§ **WHAT TO DO**
For this exercise, write out each entry below exactly as it reads.

[Collected data entries]
ordered KSbSe$_{0.5}$Te$_{1.5}$ (space group P1), $\mathrm{V_{Sb}}^{×}$ defect (site 1 of 2), relative to the pure elements, supercell of 32 atoms by DFT (PBEsol) => ΔE$_{f}$ 1.74 eV
Au$_{3}$Sn$_{4}$, (100)-cut slab, thickness ≈ 8 Å, indices referred to the ordered cell, Ge substituted for the outermost Sn by HSE06 hybrid DFT (remark: doubtful) => density of states within about 0.2 eV of the Fermi energy 0.255 states/eV per atom
Rh$_{2}$Pd$_{3}$, (0001)-cut slab, film thickness ~11 Å, {111}-oriented with respect to the parent cubic axes, Co in place of the outermost Rh by HISS => magnetic moment per atom 1.06 Bohr magnetons per atom
Pt$_{12}$Ni$_{3}$Cu (space group P4/mmm) by r2SCAN meta-GGA => density of states within about 0.4 eV of the Fermi energy 1.095 states/eV per atom, spin polarization near the Fermi level -33.58 %, largest atomic spin magnetic moment 0.969 μ_B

DFT-PBEsol predicts that rhombohedral SrScInSnO6 (R3, #146) has an incompressibility of 144 GPa.
hybrid DFT (HSE06) predicts that cubic ScRhZn4 (F-43m, #216) (+2.4% [001] uniaxial strain) has a theoretical electronic band gap of 0.43 eV.
PBEsol+DMFT predicts that trigonal KRhSe2 (P-3m1, #164) has a highest long-lived on-site d-electron moment in the paramagnetic (PM) phase of 0.000 μB and a maximum short-time (τ = 0) d-shell moment of 1.166 μB.
hybrid DFT (HSE06) predicts that rhombohedral YIn3GaN5 (R3m, #160) (in the ScIn3GaN5 lattice) has a softest optical mode frequency at q = 0 (negative if unstable) of 33.79 cm-1.
PET-OMat-S+D3(BJ) (machine-learned potential) predicts that trigonal Ba3SrNb2O9 (P-3m1, #164) has an average volume per atom of 16.0 Å3/atom. In experiments on Ba3SrNb2O9 (P63/mmc), the volume is 16.33 Å³/atom (diffraction).
PET-MAD-S 1.6 (machine-learned potential) predicts that W3GeSi2 (P4/mmm) has an elastic stiffness c44 of 136.2 GPa, a VRH Poisson's ratio of 0.346, a polycrystalline longitudinal elastic wave velocity v_l of 5.065 km s⁻¹, an aggregate shear-wave velocity V_S of 2.458 km s⁻¹ and an elastic-constant Debye temperature T_D of 338.8 K.
DFT-PBEsol predicts that AgCd2Ga (R3m) (on the lattice of AgZn2Ga) has a theoretical electronic band gap of 0.00 eV.
rVV10 gives hexagonal TeAsCl (P63mc, #186) (+1.2% [1-100] uniaxial strain) a softest optical mode frequency at q = 0 (negative if unstable) of 27.01 cm-1.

{"formula": "Hf5Ge3N", "sg": "#193", "xc": "r²SCAN", "formation energy [eV per atom]": -1.06}
{"formula": "ScIn5S9", "sg": "#185", "xc": "r²SCAN+rVV10", "formation energy [eV per atom]": -0.96}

§ **EXERCISE RESULT**
ordered KSbSe$_{0.5}$Te$_{1.5}$ (space group P1), $\mathrm{V_{Sb}}^{×}$ defect (site 1 of 2), relative to the pure elements, supercell of 32 atoms by DFT (PBEsol) => ΔE$_{f}$ 1.74 eV
Au$_{3}$Sn$_{4}$, (100)-cut slab, thickness ≈ 8 Å, indices referred to the ordered cell, Ge substituted for the outermost Sn by HSE06 hybrid DFT (remark: doubtful) => density of states within about 0.2 eV of the Fermi energy 0.255 states/eV per atom
Rh$_{2}$Pd$_{3}$, (0001)-cut slab, film thickness ~11 Å, {111}-oriented with respect to the parent cubic axes, Co in place of the outermost Rh by HISS => magnetic moment per atom 1.06 Bohr magnetons per atom
Pt$_{12}$Ni$_{3}$Cu (space group P4/mmm) by r2SCAN meta-GGA => density of states within about 0.4 eV of the Fermi energy 1.095 states/eV per atom, spin polarization near the Fermi level -33.58 %, largest atomic spin magnetic moment 0.969 μ_B

DFT-PBEsol predicts that rhombohedral SrScInSnO6 (R3, #146) has an incompressibility of 144 GPa.
hybrid DFT (HSE06) predicts that cubic ScRhZn4 (F-43m, #216) (+2.4% [001] uniaxial strain) has a theoretical electronic band gap of 0.43 eV.
PBEsol+DMFT predicts that trigonal KRhSe2 (P-3m1, #164) has a highest long-lived on-site d-electron moment in the paramagnetic (PM) phase of 0.000 μB and a maximum short-time (τ = 0) d-shell moment of 1.166 μB.
hybrid DFT (HSE06) predicts that rhombohedral YIn3GaN5 (R3m, #160) (in the ScIn3GaN5 lattice) has a softest optical mode frequency at q = 0 (negative if unstable) of 33.79 cm-1.
PET-OMat-S+D3(BJ) (machine-learned potential) predicts that trigonal Ba3SrNb2O9 (P-3m1, #164) has an average volume per atom of 16.0 Å3/atom. In experiments on Ba3SrNb2O9 (P63/mmc), the volume is 16.33 Å³/atom (diffraction).
PET-MAD-S 1.6 (machine-learned potential) predicts that W3GeSi2 (P4/mmm) has an elastic stiffness c44 of 136.2 GPa, a VRH Poisson's ratio of 0.346, a polycrystalline longitudinal elastic wave velocity v_l of 5.065 km s⁻¹, an aggregate shear-wave velocity V_S of 2.458 km s⁻¹ and an elastic-constant Debye temperature T_D of 338.8 K.
DFT-PBEsol predicts that AgCd2Ga (R3m) (on the lattice of AgZn2Ga) has a theoretical electronic band gap of 0.00 eV.
rVV10 gives hexagonal TeAsCl (P63mc, #186) (+1.2% [1-100] uniaxial strain) a softest optical mode frequency at q = 0 (negative if unstable) of 27.01 cm-1.

{"formula": "Hf5Ge3N", "sg": "#193", "xc": "r²SCAN", "formation energy [eV per atom]": -1.06}
{"formula": "ScIn5S9", "sg": "#185", "xc": "r²SCAN+rVV10", "formation energy [eV per atom]": -0.96}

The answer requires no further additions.